Administrative Records for Survey Methodology 5 |
|
Chair | Dr Asaph Young Chun (US Census Bureau ) |
Coordinator 1 | Professor Mike Larsen (George Washington University) |
Coordinator 2 | Dr Ingegerd Jansson (Statistics Sweden) |
Coordinator 3 | Dr Manfred Antoni ( Institute for Employment Research) |
Coordinator 4 | Dr Daniel Fuss (Leibniz Institute for Educational Trajectories) |
Coordinator 5 | Dr Corinna Kleinert (Leibniz Institute for Educational Trajectories) |
Recent projects have linked administrative microdata to surveys that provide key information to policy makers, such as the Current Population Survey and the American Community Survey.
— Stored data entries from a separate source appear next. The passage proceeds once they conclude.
Relaxed surfaces of Mo9Hf7Si8 (Pm)

Miller indices refer to the conventional cell with roughly a = 6.9 Å, b = 6.9 Å, c = 8.1 Å, beta = 90.2°. A slab's termination, or an adsorbate's site, needn't be the most stable one. Unless it was free, the lattice is the bulk crystal's, which may come from another functional.

A (110) slab (21 Hf, 27 Mo and 24 Si atoms), relaxed in r2SCAN with the first 24 atoms held:
72
Lattice="8.1432 0 0 -0.0132 9.775 0 0 0 28.5058" pbc="T T F"
Si 6.986 2.345 12.388
Si 5.174 7.349 12.387
Mo 5.43 0.173 12.602
Hf 6.753 5.085 12.626
Mo 4.575 2.991 12.985
Mo 7.615 7.891 12.978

This chapter reviews how combining administrative and survey data can improve the information on which policy makers base their decisions, both indirectly thorough improvements of survey accuracy and by directly using linked data to examine policy relevant questions. We first provide an overview of how linked survey and administrative datasets can be used to improve surveys by reducing survey error. Linked data can help to assess and potentially correct errors and biases arising from coverage error, unit and item nonresponse, imputation and measurement error. We review the evidence on each error source in turn, drawing examples from our work measuring program receipt and the income distribution. We discuss weighting, imputation, and direct substitution as possible solutions to the identified problems. The second part of this chapter discusses how linked data can help to examine policy relevant questions directly. We review the role linked data can play in studying the effects of social insurance and government transfer programs. We focus on the effects of program features on program participation, the income distribution and labor supply.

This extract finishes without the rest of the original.